Let ABCD be a trapezium with AB and CD being parallel. Let P and Q be points lying on AD and BC respectively, such that $\angle$APB=$\angle$CPD and $\angle$AQB=$\angle$CQD. Let E be the point of intersection of diagonals AC and BD.
Prove that point E lies on the perpendicular bisector of PQ.
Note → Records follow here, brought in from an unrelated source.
DFT results

Formula & Space group & experiment & Theory & Result \\
\hline
PbC5 & P3m1 & - & PBEsol & density of states N(E) averaged over approximately E$_{F}$ ± 0.2 eV 0.176 states/eV per atom \\
hexagonal MoReSe$_{4}$ & No. 187 & - & r2SCAN+rVV10 & density of states N(E) averaged over approximately E$_{F}$ ± 0.2 eV 0.376 states/eV per atom; spin polarization around the Fermi energy 80.56 %; maximum atom-resolved spin moment 0.950 μ_B \\
orthorhombic VOCl & No. 59 & ordered moment 1.3 μB (for V, roughly, at 2 K, by neutron diffraction, on a powder) & LDA & density of states N(E) averaged over approximately E$_{F}$ ± 0.2 eV 0.979 states/eV per atom; spin polarization around the Fermi energy 100 %; maximum atom-resolved spin moment 1.800 μ_B \\
rhombohedral ordered Ru$_{3}$Ge$_{0.5}$Sn$_{0.5}$ & No. 166 & - & LAK & density of states N(E) averaged over approximately E$_{F}$ ± 0.2 eV 0.586 states/eV per atom; spin polarization around the Fermi energy 14.64 %; maximum atom-resolved spin moment 1.150 μ_B \\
Computed values

DFT (r2SCAN) predicts that rhombohedral CaIrGaAl (11-20) in R3m, No. 160 (4.3 Å thick) has a γ_surf of 1.2 J/m2.

DFT (r2SCAN) gives orthorhombic Sr2Cu2ScAlN2 in Imma, No. 74 a mean atomic volume of 19 Å3/atom.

First-principles data

Ge2BiSbTe5 (No. 160) by r²SCAN+rVV10 (remark: doubtful: it includes the strain energy of another functional's geometry) -> formation energy -0.11 eV atom⁻¹
Hf2Mo3C5 (R-3m) by PET-MAD-S 1.6 (machine-learned potential) -> formation energy -0.43 eV atom⁻¹
Hf3Si3N8 (No. 146) by PET-OMAD-S (machine-learned potential) -> formation energy -1.28 eV atom⁻¹
SbNiO3 (No. 99) by rev-vdW-DF2 -> formation energy -1.06 eV atom⁻¹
| Formula | Space group | Case | Functional | Remark | Surface formation energy [J m⁻²] |
|---|---|---|---|---|---|
| calcium tin telluride Ca$_4$Sn$_3$Te$_7$ | R$\bar{3}$m, rhombohedral | (0001) face | r2SCAN+rVV10 | - | 0.42 |
| apatite-type Gd$_5$Si$_3$O$_{12}$N(10$\bar{1}$2) surface | - | - | r²SCAN | - | 1.27 |
| CuGaSi2P4 | I-42m | (102) surface | r2SCAN+rVV10 | - | 1.11 |
| tantalum niobium nitride TaNbN$_2$ | P$\bar{6}$m2, hexagonal | (10$\bar{1}$1) face | r²SCAN | - | 2.45 |
| γ-MoC(11$\bar{2}$0) surface | P$\bar{6}$m2, hexagonal | - | r²SCAN | - | 3.57 |
| aluminum tantalum molybdenum oxide AlTaMoO$_6$ | P2$_1$/c, monoclinic | (100) face | r2SCAN+rVV10 | - | 1.92 |
| lead lanthanum tin telluride Pb$_4$La$_2$SnTe$_9$ | C2/m, monoclinic | (021) face | r2SCAN+rVV10 | - | 0.32 |
| Hf2Al | P63/mmc | (21-30) surface | r²SCAN | - | 2.06 |
| intermetallic YCu$_2$Al$_3$(20$\bar{2}$1) surface | P6/mmm, hexagonal | - | r²SCAN | - | 1.43 |
| Ba2Al2S5 | C2/c | (110) surface | r²SCAN | - | 0.54 |
| hafnium molybdenum phosphide Hf$_9$Mo$_4$P | P6$_3$/mmc, hexagonal | (10$\bar{1}$1) face | r²SCAN | - | 2.34 |
| Li2MgNi3O8 | R-3m | (01-15) surface, no spin | r²SCAN | may be polar | 1.50 |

My idea for solving this was to prove that the triangle $\triangle$PEQ is isosceles, which would give us the thesis instantly. I've also managed to prove that angles $\angle$APB=$\angle$CPD=$\angle$AQB=$\angle$CQD, which also means that points A, B, P, Q lie on one circle, and points C, D, P, Q lie on another. I've tried to apply Stewart's Theorem but it didn't get me far. For example, if you draw a line parallel to PC going through point B we obtain an isosceles triangle with cevian AB with third vertex being K. By Stewart's Theorem and simmilar triangles $\triangle$CPD and $\triangle$BKA we have
$AB^2$=$BP^2$-AP$\times$DP$\frac{AB}{CD}$.
Like so we obtain:
$AB^2$=$AQ^2$-BQ$\times$CQ$\frac{AB}{CD}$
$CD^2$=$CP^2$-AP$\times$DP$\frac{CD}{AB}$
$CD^2$=$DQ^2$-BQ$\times$CQ$\frac{CD}{AB}$.
I've also tried applying analytical geometry but that got me nowhere.
After that I've encountered a wall. Would really appreciate help.